It's easy to tick off the ways in which California is a leader in clean energy: It harvests more solar energy than any other state, has a program to curb greenhouse gas emissions from the vehicles on its famously long highways, and launched its own cap-and-trade system this year.
And yet, a move is afoot for a quite different type of new energy development in the Golden State, beneath the same valley that beckoned gold seekers and migrant farmers generations ago. That ever alluring land happens to lie atop the Monterey shale formation, a vast rock formation that is believed to hold one of the world's largest onshore reserves of shale oil.

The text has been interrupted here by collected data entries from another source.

RPBE run on X2-Y₂SiO₅ finished: static k value = 12.9; vs experimental value: static permittivity = 10.39 (monoclinic, single crystal, along b, 296 K, multi-mode whispering gallery microwave resonator)
r²SCAN+rVV10 run on spinel Na₂WO₄ finished: static k value = 5.4; vs experimental value: static permittivity = 5.6 (powder, microwave dielectric measurement at 13.1 GHz)
HSEsol run on Ba₂GdNbO₆ double perovskite in I4/m finished: static k value = 44.6; vs experimental value: static permittivity = 40 (Hakki-Coleman resonator)
BLYP run on rock-salt NaI finished: static k value = 10.8; vs experimental value: static permittivity = 7.26 (NaCl type, infrared reflectivity oscillator fit)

hexagonal vanadium digermanide (space group P6₂22) (+1.2% (112̄0) biaxial strain) was studied in r2SCAN, where its density of states within about 0.2 eV of the Fermi level equals 0.600 states/eV per atom, its energy relative to the unstrained cell equals 4.376 meV/atom and its mean in-plane stress, positive in tension equals 4.121 GPa.
In2Ga2AsSb3 (space group R-3m) (-2.25% uniaxial strain along [0001]) was studied in r2SCAN-L, where its volume equals 24.8 Å³/atom.
Within MS-PBEl, trigonal AsIn₃Sb₂ (space group P3̄m1) (P3̄m1-type order, 17% pairs of dissimilar atoms) (remark: doubtful: it includes the strain energy of another functional's geometry) is found to have a formation energy of -0.01 eV/atom.
Within HLE17, orthorhombic selenium (space group Cmcm) is found to have a median energy of the optical transitions of 2.681 eV.
monoclinic Ba₂MnO₈P₂ (space group C2/m) (-1.6% (001) biaxial strain) was studied in r2SCAN, where its volume equals 16.1 Å³/atom. Experimentally, unstrained Ba2MnO8P2 (P21/c) has a volume of 14.89 Å³/atom (diffraction).
Within HSE03, monoclinic Fe₂Mn (space group C2/m) (uniaxial strain ∥ [010]: +3%, transverse dimensions constant) is found to have a magnetic moment of 0.00 μB/atom.
cubic InPd₃ (space group Fm3̄m) was studied in LDA, where its volume equals 15.3 Å³/atom.
Within SevenNet-l3i5 (machine-learned potential), monoclinic Cd₃Cu₃S₃Se₂Te (space group Cm) (remark: without LO-TO splitting) is found to have a highest zone-center phonon of 299 cm-1.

Oil companies are seeking to stake their claim to this prize, plunging California into a debate on its energy and economic future. The U.S. trailblazer on renewable energy could well become the latest front in the nation's fracking-driven oil boom.
It's not yet clear whether hydraulic fracturing can unleash the same sort of oil rush in California's Monterey shale as the United States is now seeing in North Dakota and in Texas. The San Joaquin Valley, site of historic tension over river flow, aquifer-pumping, and irrigation, is a dubious location for a business that requires large volumes of water to fracture the underground rock.
As for the rock itself, it is deeper and thicker than other shales, formed by tectonic faulting millions of years ago. Today the geology's potential and risks are still not fully understood. But perhaps the biggest obstacles are above ground, as California grapples with questions fundamental to its identity. Should the state move aggressively to seize this new opportunity for jobs and industrial development, or take steps to preserve its remaining havens of undeveloped land and shun a new round of fossil fuel expansion?